According to the excerpt on the splice pin and coaxial cable center conductor, what happens to the pin mouth 372 when the center conductor is inserted in it, given that dimension A2 is greater than dimension A1?

──────── Excerpt to read ────────

FIG. 3E shows the splice pin 350 with an inserted coaxial cable center conductor 292. The coaxial cable center conductor has a dimension A2 which is greater than pin mouth dimension A1 such that the pin mouth 372 is opened when the center conductor is inserted in the mouth. In some embodiments, a pin mouth entry feature such as a chamfer, curve, angle, flare, or similar feature eases center conductor insertion. As skilled artisans will now appreciate, features of the pin and pin mouth, including materials and geometries, provide for engagements such as a resilient engagement between the pin mouth and the center conductor.
FIG. 3F shows the splice pin 350 with an inserted coaxial cable center conductor 292. Here, forces such as somewhat opposing forces F1, F2, are applied to the pin mouth 372. In an embodiment, forces are applied to inwardly sloped sides of the pin mouth 354, 356 tending to close the pin mouth around the center conductor of a coaxial cable. For example, when a coaxial cable center conductor is inserted in the pin mouth, the forces tend to improve the grip of the pin on the center conductor by holding the pin mouth and/or pin mouth tines 382, 384 against the center conductor.

──────── Extracted data ────────

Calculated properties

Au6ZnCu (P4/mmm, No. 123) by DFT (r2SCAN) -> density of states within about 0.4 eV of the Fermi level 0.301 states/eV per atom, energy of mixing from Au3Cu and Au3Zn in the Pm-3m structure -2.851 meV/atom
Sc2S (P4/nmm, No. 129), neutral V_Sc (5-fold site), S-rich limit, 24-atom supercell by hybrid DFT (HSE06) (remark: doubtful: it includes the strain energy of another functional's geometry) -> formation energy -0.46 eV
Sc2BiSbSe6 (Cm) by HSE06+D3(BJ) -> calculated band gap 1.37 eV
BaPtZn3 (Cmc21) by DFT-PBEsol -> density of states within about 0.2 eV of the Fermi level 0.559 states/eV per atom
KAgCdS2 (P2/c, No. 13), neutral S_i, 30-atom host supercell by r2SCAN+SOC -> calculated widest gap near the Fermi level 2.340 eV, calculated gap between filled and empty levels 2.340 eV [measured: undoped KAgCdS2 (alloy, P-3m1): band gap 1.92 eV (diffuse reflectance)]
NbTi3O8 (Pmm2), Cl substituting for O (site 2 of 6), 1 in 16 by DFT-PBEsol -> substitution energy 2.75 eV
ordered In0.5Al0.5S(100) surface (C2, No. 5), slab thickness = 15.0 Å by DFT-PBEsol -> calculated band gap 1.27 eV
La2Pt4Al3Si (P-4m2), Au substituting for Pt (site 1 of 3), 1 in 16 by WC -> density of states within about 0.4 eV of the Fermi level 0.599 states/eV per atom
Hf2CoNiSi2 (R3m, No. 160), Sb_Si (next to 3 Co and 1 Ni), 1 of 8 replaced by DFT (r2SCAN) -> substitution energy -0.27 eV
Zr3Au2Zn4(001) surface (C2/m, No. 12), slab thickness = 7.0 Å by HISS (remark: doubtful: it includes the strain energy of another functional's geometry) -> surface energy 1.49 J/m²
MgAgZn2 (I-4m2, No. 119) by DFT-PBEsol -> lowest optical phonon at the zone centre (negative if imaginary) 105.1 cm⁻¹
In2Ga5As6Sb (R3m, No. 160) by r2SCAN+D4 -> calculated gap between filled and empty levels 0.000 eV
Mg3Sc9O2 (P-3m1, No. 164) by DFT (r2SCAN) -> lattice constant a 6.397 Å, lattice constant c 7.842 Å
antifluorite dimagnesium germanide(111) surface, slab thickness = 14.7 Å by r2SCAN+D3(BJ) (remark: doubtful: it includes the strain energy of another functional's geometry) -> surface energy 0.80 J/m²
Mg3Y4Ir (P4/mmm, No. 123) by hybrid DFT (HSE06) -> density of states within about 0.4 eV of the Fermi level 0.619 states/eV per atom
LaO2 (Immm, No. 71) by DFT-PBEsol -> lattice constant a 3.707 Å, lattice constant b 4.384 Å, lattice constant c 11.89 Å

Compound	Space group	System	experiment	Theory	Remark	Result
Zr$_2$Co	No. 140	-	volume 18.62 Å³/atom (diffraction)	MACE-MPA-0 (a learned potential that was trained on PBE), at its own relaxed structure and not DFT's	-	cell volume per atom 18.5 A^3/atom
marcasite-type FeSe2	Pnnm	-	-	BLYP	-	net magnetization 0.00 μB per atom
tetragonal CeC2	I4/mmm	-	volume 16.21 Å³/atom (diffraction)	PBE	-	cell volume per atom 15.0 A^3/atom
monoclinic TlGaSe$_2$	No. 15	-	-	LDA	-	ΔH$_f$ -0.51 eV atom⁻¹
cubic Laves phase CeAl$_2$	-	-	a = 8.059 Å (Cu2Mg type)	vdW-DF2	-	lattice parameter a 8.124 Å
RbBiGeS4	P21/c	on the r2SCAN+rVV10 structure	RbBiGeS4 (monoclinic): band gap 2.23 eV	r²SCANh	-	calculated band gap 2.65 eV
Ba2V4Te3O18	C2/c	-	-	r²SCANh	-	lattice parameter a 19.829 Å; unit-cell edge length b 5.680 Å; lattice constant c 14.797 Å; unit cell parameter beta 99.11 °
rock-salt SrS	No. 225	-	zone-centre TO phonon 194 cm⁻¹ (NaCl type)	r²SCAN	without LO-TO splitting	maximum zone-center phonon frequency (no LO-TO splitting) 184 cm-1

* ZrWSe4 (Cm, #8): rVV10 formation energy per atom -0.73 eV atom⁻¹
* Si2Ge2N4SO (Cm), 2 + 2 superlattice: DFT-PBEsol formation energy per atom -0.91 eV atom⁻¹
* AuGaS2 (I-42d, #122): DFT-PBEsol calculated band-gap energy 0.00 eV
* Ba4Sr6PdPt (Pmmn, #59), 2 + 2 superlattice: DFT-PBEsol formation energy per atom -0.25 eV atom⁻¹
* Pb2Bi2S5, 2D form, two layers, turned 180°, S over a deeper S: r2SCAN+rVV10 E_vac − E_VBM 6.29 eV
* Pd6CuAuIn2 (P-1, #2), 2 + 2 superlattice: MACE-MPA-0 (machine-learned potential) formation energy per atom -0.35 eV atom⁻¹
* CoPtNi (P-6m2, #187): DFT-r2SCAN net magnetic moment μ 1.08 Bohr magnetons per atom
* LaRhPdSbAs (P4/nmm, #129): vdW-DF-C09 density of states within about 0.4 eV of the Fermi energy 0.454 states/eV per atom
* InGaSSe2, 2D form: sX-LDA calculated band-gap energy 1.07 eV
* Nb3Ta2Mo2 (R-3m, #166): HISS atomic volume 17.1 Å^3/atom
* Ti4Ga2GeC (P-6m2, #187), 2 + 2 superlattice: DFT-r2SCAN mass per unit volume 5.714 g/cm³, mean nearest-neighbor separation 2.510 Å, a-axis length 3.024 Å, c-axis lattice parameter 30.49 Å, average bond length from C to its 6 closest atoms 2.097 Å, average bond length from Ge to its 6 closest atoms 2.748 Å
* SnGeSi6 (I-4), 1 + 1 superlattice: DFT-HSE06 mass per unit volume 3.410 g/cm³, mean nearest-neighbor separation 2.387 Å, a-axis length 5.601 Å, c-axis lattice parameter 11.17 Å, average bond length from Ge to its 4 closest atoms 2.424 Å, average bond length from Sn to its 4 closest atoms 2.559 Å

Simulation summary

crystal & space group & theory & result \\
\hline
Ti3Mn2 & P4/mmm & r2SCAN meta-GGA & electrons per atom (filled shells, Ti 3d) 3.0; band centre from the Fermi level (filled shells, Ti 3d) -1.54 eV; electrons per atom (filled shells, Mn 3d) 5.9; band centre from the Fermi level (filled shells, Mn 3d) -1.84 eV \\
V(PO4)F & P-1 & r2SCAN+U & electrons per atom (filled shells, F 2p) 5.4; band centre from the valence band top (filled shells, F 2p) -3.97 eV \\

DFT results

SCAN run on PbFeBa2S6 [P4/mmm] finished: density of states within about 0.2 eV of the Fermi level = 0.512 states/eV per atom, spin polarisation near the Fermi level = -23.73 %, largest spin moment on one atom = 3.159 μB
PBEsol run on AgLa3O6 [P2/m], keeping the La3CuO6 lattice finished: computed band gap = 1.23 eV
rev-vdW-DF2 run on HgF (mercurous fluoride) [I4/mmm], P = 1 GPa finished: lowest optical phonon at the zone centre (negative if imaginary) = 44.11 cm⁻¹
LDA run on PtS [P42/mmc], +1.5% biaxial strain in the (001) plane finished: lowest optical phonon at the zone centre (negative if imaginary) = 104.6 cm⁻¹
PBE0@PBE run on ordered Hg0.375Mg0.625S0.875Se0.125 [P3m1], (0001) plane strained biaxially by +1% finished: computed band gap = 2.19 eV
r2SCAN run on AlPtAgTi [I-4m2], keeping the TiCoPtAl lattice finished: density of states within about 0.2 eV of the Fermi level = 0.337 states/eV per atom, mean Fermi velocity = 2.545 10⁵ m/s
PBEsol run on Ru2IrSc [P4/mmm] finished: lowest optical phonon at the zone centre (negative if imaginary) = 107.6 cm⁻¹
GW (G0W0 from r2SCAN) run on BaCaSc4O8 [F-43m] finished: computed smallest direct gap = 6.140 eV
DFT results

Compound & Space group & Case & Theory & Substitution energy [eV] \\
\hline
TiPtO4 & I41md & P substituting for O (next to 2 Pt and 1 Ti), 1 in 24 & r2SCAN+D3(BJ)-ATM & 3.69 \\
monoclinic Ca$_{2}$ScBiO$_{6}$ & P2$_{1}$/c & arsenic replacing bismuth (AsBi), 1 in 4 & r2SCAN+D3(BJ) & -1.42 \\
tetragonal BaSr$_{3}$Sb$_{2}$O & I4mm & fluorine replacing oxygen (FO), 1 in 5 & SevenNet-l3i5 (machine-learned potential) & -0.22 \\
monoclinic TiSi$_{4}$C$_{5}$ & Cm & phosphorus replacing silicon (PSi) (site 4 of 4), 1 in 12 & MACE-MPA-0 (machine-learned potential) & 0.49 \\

────────

- Task result -
The pin mouth 372 is opened.